There is a simple way to make a rather dramatic change in the trajectory of your life. It involves letting go of a self-centered approach to life and embracing a life dedicated to the common good of all. I call it turning your “m” upside down – taking the letter “m” from the self-centered word “me” and turning it upside down until it becomes the letter “w” and the word become “we”. It is a conscious effort to consider the impact on others when making decisions in your life and not just yourself. It is also a commitment to be more inclusive, less prejudiced and more open to others – to expand the “we” members in your life.

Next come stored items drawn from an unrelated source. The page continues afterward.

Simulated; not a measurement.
{"formula": "Ra2SrPaO6", "space_group": "C2/m", "property": "magnetic ground state among collinear orders", "method": {"name": "r²SCAN", "program": "dft", "known_error": "On oxides and halides that come out as metals without a U in our tests, it told rightly whether a magnet has a net moment or is an antiferromagnet in 25 of 44, and gave moments to 32 of 38 that have no magnetic order."}, "notes": ["The moments are spins alone, and a site's is that within a sphere whose radius is about 0.4 of its atom's shortest bond.", "A label such as O1 counts that element's sites, in the structure's order.", "The values with spin–orbit coupling rest on a further run, with no atom moved and the spins started along c. All the others leave it out.", "Nearly all the compounds of Ra from which the hull is built are copies of like elements' compounds, so a missing competing phase is likelier than usual.", "Few compounds of Pa have been made, so a missing competing phase is likelier than usual.", "Without a U, r²SCAN can turn an insulating oxide or halide with moments into a metal.", "r²SCAN can give a metal moments that are too large, or that the real one lacks, and can choose the wrong order."], "caution": "Some of these results are doubtful; see the notes after them.", "values": {"magnetic_order": "ferromagnetic", "kind_of_order_is_decided_in_this_method": false, "net_moment_μB_per_formula_unit": 1.0, "magnetisation_T": 0.063, "site_moments_μB": {"Pa": 0.07, "O1": 0.16, "O2": 0.14}, "spin_polarisation_at_fermi_level_percent": -100, "whole_band_gap_of_the_insulating_spin_eV": 4.1, "with_spin_orbit": {"sizes_of_spin_moments_μB": {"O": 0.1}, "net_spin_moment_μB_per_formula_unit": 0.7}, "without_it_on_the_same_k_points": {"sizes_of_spin_moments_μB": {"O": 0.15}, "net_spin_moment_μB_per_formula_unit": 1.0}, "list_of_orders": [{"order": "parallel spins", "energy_meV_per_magnetic_atom": 0}, {"order": "spins opposed in half of the O1–O1 pairs at 3.87 Å", "energy_meV_per_magnetic_atom": 3.4}, {"order": "no moments", "energy_meV_per_magnetic_atom": 12.1}]}, "structure": {"cell": {"a": 11.101, "b": 6.32, "c": 6.447, "beta": 125.32}, "sites": [["Ra", "4i", 0.2516, 0, 0.762], ["Sr", "2a", 0, 0, 0], ["Pa", "2d", 0, 0.5, 0.5], ["O", "4i", 0.269, 0, 0.3474], ["O", "8j", 0.0491, 0.2668, 0.7814]], "relaxed_in": "r²SCAN", "starting_structure": "a guess, made by putting other elements into another crystal's structure, with its cell estimated from like compounds, by learned potentials and a fit to DFT's volumes"}, "ground_state": {"method": "r²SCAN", "program": "dft", "energy_above_hull_meV_per_atom": 8}, "notes_on_the_results": {"notes": ["By their coarse meshes of k-points, the list's energies can be several meV off.", "The polarisation is averaged over about 0.1 eV, and is negative since it favours the minority spin.", "The crystal's relaxation began in space group P2_1/c with 20 atoms in the primitive cell, and ended within 0.03 Å of the higher symmetry of space group C2/m.", "The magnetic order is undecided, since the lowest states are too close to rank with confidence. One of them has opposed spins and no net moment, and the values are for another.", "No state is clearly lower than this one, of those found from 18 collinear starts. The list's distances and energies, per O, are from rougher runs with fewer k-points, on the structure relaxed from parallel spins. With the two compared states relaxed and with the full k-points, the best other state lies 2.6 meV per O higher. One rougher run, whose opposed spins are slight within the atomic spheres, ended 1.4 meV per O above parallel spins, and isn't counted among the other states.", "It is a half-metal, with its gap in the majority spin.", "Spin–orbit coupling takes the ground state's density of states at the Fermi level from 0.37 to 0.53 per eV per atom. So large a change may come from a sharp peak, and is then unreliable."]}}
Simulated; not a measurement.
{"formula": "Mn3Ga", "space_group": "P6_3/mmc", "property": "surface energy and work function", "of": {"face": "(1 0 -1 0)", "termination": "MnGa, with 2 Mn at 0.89 Å beneath it as cut"}, "method": {"name": "r²SCAN on a slab", "program": "dft", "known_error": "In our r²SCAN tests on four faces of Fe and Ni, work functions were 0.25 to 1.0 eV too low, and Fe's mean surface energy matched measurement; other magnets' are untested."}, "notes": ["The slab was started in the crystal's magnetic order, and no other was tried at the face.", "The surface stress is rough: in our test on one face of a metal, it went from 0.8 to 1.9 N/m with the mesh and the thickness.", "The moments are sizes, for each element's outermost atoms, however deep those lie. Each is within a sphere whose radius is about 0.4 of its atom's shortest bond, so a change in that bond at the face changes the value by that alone.", "The cut breaks 33.3 Mn–Ga (2.69 to 2.83 Å) and 16.7 Mn–Mn (2.73 to 2.83 Å) bonds per nm², for the two new faces together.", "The slab is bare and stoichiometric. A learned potential (PET-OMat) chose its cut and starting positions, from which r²SCAN relaxed it. A reconstruction may have been missed, and no other thickness was tried.", "The remaining notes are on the crystal's structure and ground state.", "r²SCAN can give a metal moments that are too large, or that the real one lacks, and can choose the wrong order.", "r²SCAN's large moments on Mn made several metals' volumes over 5% too large in our tests."], "caution": "The crystal's structure or ground state is in some doubt; see the notes after the results.", "values": {"surface_energy_J_per_m2": 1.32, "work_function_eV": 4.34, "tensile_surface_stress_averaged_over_directions_N_per_m": 1.1, "outer_atoms_move_out_from_slab_middle_A": {"Mn": -0.03, "Ga": -0.07}, "moment_within_spheres_of_topmost_atoms_μB": {"Mn": 4.11}, "their_moment_within_spheres_in_the_crystal_μB": {"Mn": 3.76}}, "structure": {"cell": {"a": 5.526, "c": 4.394}, "sites": [["Mn", "6h", 0.8334, 0.6668, 0.25], ["Ga", "2c", "1/3", "2/3", 0.25]], "relaxed_in": "r²SCAN", "starting_structure": "a calculated one from the Materials Project", "slab": {"atoms": 24, "thickness_A": 14.5, "surface_cell": {"a": 4.39, "b": 5.46, "gamma": 90.0}}}, "ground_state": {"method": "r²SCAN", "program": "dft", "energy_above_hull_meV_per_atom": 0, "magnetic_order": "ferrimagnetic"}, "notes_on_the_results": {"notes": ["The remaining notes are on the crystal's structure and ground state.", "A non-collinear magnetic order, of which none was calculated, is likely to be lower.", "In its magnetic order, a distortion strains the crystal by up to 2.4% and shifts atoms by up to 0.09 Å, which is averaged out in the structure that is given."]}, "run_times": {"this_property": ["The learned potential PET-OMat, first guess at the structure, which DFT may not use (8 atoms): 6 s on 4 vCPUs (AMD EPYC).", "The learned potential PET-OMat, screening and relaxations of candidate slabs, 3 runs (at most 96 atoms): from 18 s (1 face) to 2.1 min (12 faces) on 16 vCPUs, summing to 3.2 min.", "r²SCAN relaxation in a fixed cell, 3 runs (spin-polarised, cell with vacuum): from 5.6 min (24 atoms, 49 k-points, 4 steps) to 22 min (32 atoms, 42 k-points, 6 steps) on 16 vCPUs, summing to 34 min.", "r²SCAN single point, 6 runs (spin-polarised): from 85 s (24 atoms, 100 k-points, cell with vacuum) to 24 min (32 atoms, 80 k-points, cell with vacuum) on 16 vCPUs, summing to 33 min.", "Together these used 19 vCPU-hours.", "These runs were for 3 cuts of its faces together."]}}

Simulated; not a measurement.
{"formula": "NbV2Pt8", "space_group": "C2/m", "property": "altermagnetism and spin splitting", "method": {"name": "r²SCAN", "program": "dft", "known_error": "Its classing of a given order agreed with a second analysis for all 137 antiferromagnets in our tests, so it is as sure as the calculated order and structure."}, "notes": ["The values leave out spin–orbit coupling.", "The remaining notes are on the crystal's structure and ground state.", "r²SCAN can give a metal moments that are too large, or that the real one lacks, and can choose the wrong order."], "caution": "The crystal's structure or ground state is in some doubt; see the notes after the results.", "structure": {"cell": {"a": 14.127, "b": 3.919, "c": 6.263, "beta": 106.81}, "sites": [["Nb", "2a", 0, 0, 0], ["V", "4i", 0.2794, 0, 0.3572], ["Pt", "4i", 0.1032, 0, 0.4524], ["Pt", "4i", 0.1823, 0, 0.9164], ["Pt", "4i", 0.3593, 0, 0.8077], ["Pt", "4i", 0.4548, 0, 0.2713]], "relaxed_in": "r²SCAN", "starting_structure": "a calculated one from the Alexandria database"}, "values": {"is_altermagnet": false, "largest_spin_moment_within_a_sphere_μB": 1.2}, "ground_state": {"method": "r²SCAN", "program": "dft", "energy_above_hull_meV_per_atom": 36, "magnetic_order": "antiferromagnetic", "kind_of_order_is_decided_in_this_method": false}, "notes_on_the_results": {"notes": ["In the calculated order, spins are parallel out to 3.92 Å, and opposed in all of the V–V pairs at 4.73 Å and in all at 5.97 Å. The real crystal's pattern can be another.", "It isn't an altermagnet, since a translation takes one spin's atoms to the other's, which makes the two spins' bands the same at every k-point. None of the orders that were searched is one.", "The remaining notes are on the crystal's structure and ground state.", "The magnetic order is undecided, since the lowest states are too close to rank with confidence."]}}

We became a very me-oriented society sometime in the 1990’s and things have only gotten worse in the new century. It is that focus on “me” that has also increasingly lead to the polarization of society, as people began to seek out and gravitate towards others who thought like “me”. It became the norm to also identify the “them” in our lives who were not like “me” and thus to be vilified. Prejudices whether racial or based upon other factors like sexual preferences are basically a definition of people who are not like “me”. We seek the comfort of others who think like they do because it is less lonely than just “me” and it provides some sense of justification of our beliefs within the anonymity of a group. At the end of the day it is still a “me” reaction to life.

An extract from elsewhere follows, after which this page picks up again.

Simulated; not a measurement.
{"formula": "K2PbCoO4", "space_group": "I-4", "property": "magnetic ground state among collinear orders", "method": {"name": "r²SCAN+U (U = 2.3 eV on Co)", "program": "dft", "known_error": "On oxides and halides with a U in our tests, it told rightly whether a magnet has a net moment or is an antiferromagnet in 158 of 184, missed measured ordered moments by 0.3 μB on average, and gave an order to 10 of 11 that really have none. Its competing phases and elements may have used any of our builds. Put on one zero, their energies agreed within 0.13 meV per atom in nine of ten, but about one magnetic run in fifty ended in another state."}, "notes": ["The moments are spins alone, and a site's is that within a sphere whose radius is about 0.4 of its atom's shortest bond.", "The values with spin–orbit coupling rest on a further run, with no atom moved and the spins started along c. All the others leave it out.", "In our tests on oxides, the gap in r²SCAN with a U missed measured ones by 0.5 eV on average, and was about as often too wide as too narrow."], "caution": "Some of these results are doubtful; see the notes after them.", "structure": {"cell": {"a": 6.033, "c": 7.433}, "sites": [["K", "2a", 0, 0, 0], ["K", "2c", 0, 0.5, 0.25], ["Pb", "2b", 0, 0, 0.5], ["Co", "2d", 0, 0.5, 0.75], ["O", "8g", 0.1611, 0.2518, 0.6433]], "relaxed_in": "r²SCAN+U (U = 2.3 eV on Co)", "starting_structure": "a calculated one from the Alexandria database"}, "values": {"magnetic_order": "ferromagnetic", "kind_of_order_is_decided_in_this_method": true, "net_moment_μB_per_formula_unit": 3.0, "magnetisation_T": 0.26, "site_moments_μB": {"Co": 2.48, "O": 0.05}, "with_spin_orbit": {"sizes_of_spin_moments_μB": {"Co": 2.48}, "net_spin_moment_μB_per_formula_unit": 3.0}, "without_it_on_the_same_k_points": {"sizes_of_spin_moments_μB": {"Co": 2.48}, "net_spin_moment_μB_per_formula_unit": 3.0}, "list_of_orders": [{"order": "parallel spins", "energy_meV_per_magnetic_atom": 0}, {"order": "spins opposed in half of the Co–Co pairs at 5.66 Å, none at 6.03 Å and all at 7.43 Å", "energy_meV_per_magnetic_atom": 2.0}, {"order": "spins opposed in half of the Co–Co pairs at 5.66 Å, half at 6.03 Å and all at 7.43 Å", "energy_meV_per_magnetic_atom": 2.1}, {"order": "spins opposed in half of the Co–Co pairs at 5.66 Å, all at 6.03 Å and none at 7.43 Å", "energy_meV_per_magnetic_atom": 2.1}, {"order": "spins opposed in all of the Co–Co pairs at 5.66 Å, none at 6.03 Å and none at 7.43 Å", "energy_meV_per_magnetic_atom": 4.3}]}, "ground_state": {"method": "r²SCAN+U", "program": "dft", "energy_above_hull_meV_per_atom": 56}, "notes_on_the_results": {"notes": ["By their coarse meshes of k-points, the list's energies can be several meV off.", "This is the lowest state found from eight collinear starts. The list's distances and energies, per Co, are from rougher runs with fewer k-points, on the structure relaxed from parallel spins. With the full k-points, and relaxed only where that promised a gain, the best other state (spins opposed in half of the pairs at 5.66 Å, half at 6.03 Å and all at 7.43 Å) lies 2.1 meV per Co higher. The list leaves out further states, from +2.3 up.", "The electrons with a U may settle in several states, and this is the lowest that a search found in this cell."]}}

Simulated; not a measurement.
{"formula": "Ba4SrAg2", "space_group": "P2_1/m", "property": "electric field gradients and quadrupole couplings", "method": {"name": "r²SCAN", "program": "dft", "known_error": "In our tests on 74 crystals, none a known magnet or with a U, 83 quadrupole couplings lay typically 10% from the measured ones, but small ones can be far off, and in four salts with nearly degenerate d orbitals Fe's Mössbauer splittings were mostly 1.6 to 3 times too large."}, "notes": ["The gradients are for atoms at rest. Vzz is the tensor's principal value of largest size. A coupling is the size of eQVzz/h, for the isotope's tabulated quadrupole moment Q (Stone, IAEA, INDC(NDS)-0833, 2021). A site's number counts its element's sites in the structure's order.", "The gradients are those of the magnetic state, whose order, uneven filling of the orbitals or slight distortion can give a site a gradient or an asymmetry that the structure's symmetry forbids. Where it makes a site's atoms differ, the largest is given. An NQR line leaves out the hyperfine field of that order, which would split it.", "The remaining notes are on the crystal's structure and ground state.", "r²SCAN can give a metal moments that are too large, or that the real one lacks, and can choose the wrong order."], "caution": "Some of these results are doubtful; see the notes after them.", "structure": {"cell": {"a": 8.521, "b": 7.727, "c": 11.169, "beta": 113.64}, "sites": [["Ba", "2e", 0.17, 0.25, 0.0004], ["Ba", "2e", 0.743, 0.25, 0.2008], ["Ba", "4f", 0.2249, 0.5004, 0.44], ["Sr", "2e", 0.5464, 0.25, 0.7943], ["Ag", "2e", 0.1355, 0.25, 0.6674], ["Ag", "2e", 0.4611, 0.25, 0.3283]], "relaxed_in": "r²SCAN", "starting_structure": "a calculated one from the Alexandria database"}, "values": {"sites": {"Ba1": {"Vzz_1e21_V_per_m2": -7.83, "asymmetry": 0.32, "Vzz_axis": "at 20° to its shortest bond (to Ag)", "isotope": "137Ba", "quadrupole_coupling_size_MHz": 44.7, "highest_NQR_line_MHz": 22.7}, "Ba2": {"Vzz_1e21_V_per_m2": 5.11, "asymmetry": 0.21, "Vzz_axis": "at 83° to its shortest bond (to Ag)", "isotope": "137Ba", "quadrupole_coupling_size_MHz": 29.2, "highest_NQR_line_MHz": 14.7}, "Ba3": {"Vzz_1e21_V_per_m2": 8.93, "asymmetry": 0.21, "Vzz_axis": "at 60° to its shortest bond (to Ag)", "isotope": "137Ba", "quadrupole_coupling_size_MHz": 50.9, "highest_NQR_line_MHz": 25.6}, "Sr": {"Vzz_1e21_V_per_m2": 2.42, "asymmetry": 0.21, "isotope": "87Sr", "quadrupole_coupling_size_MHz": 17.8, "highest_NQR_line_MHz": 2.96}, "Ag1": {"Vzz_1e21_V_per_m2": 4.41, "asymmetry": 0.28}, "Ag2": {"Vzz_1e21_V_per_m2": 6.78, "asymmetry": 0.63}}}, "ground_state": {"method": "r²SCAN", "program": "dft", "energy_above_hull_meV_per_atom": 57, "magnetic_order": "ferromagnetic"}, "notes_on_the_results": {"notes": ["At Ba2, a coarser mesh of k-points changes the gradient by 22%.", "At Sr, Ag1 and Ag2, a coarser mesh of k-points may change the gradient by up to a quarter, or by 0.04 × 10²¹ V/m² where it is small."]}, "run_times": {"this_property": ["r²SCAN single point with electric field gradients, with its SCF unconverged, 2 runs (14 atoms, 280 k-points, spin-polarised): 18 to 26 min each on 16 vCPUs (Intel Xeon).", "r²SCAN single point with electric field gradients (14 atoms, 280 k-points, spin-polarised): 15 min on 32 vCPUs (Intel Xeon).", "r²SCAN single point with electric field gradients (14 atoms, 150 k-points, spin-polarised): 6.8 min on 16 vCPUs (Intel Xeon).", "Together these used 22 vCPU-hours."]}}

The truth is that we do not and cannot live in a “me” world. The world is not about me and our lives cannot be about that either. Christ did not say “Love yourself”; instead he said love your neighbor as you love yourself. Christ was telling us to take that “m” in me and turn it upside down so that it made the word “we”. Jesus did not tell the rich man to go get more money, more possessions and more power for himself. He told him to sell everything that he had and give the money to the poor. He was trying to help that man see that “we” is more powerful that “me”. Unfortunately, that man wandered off unable to bring himself to turn his “m” upside down.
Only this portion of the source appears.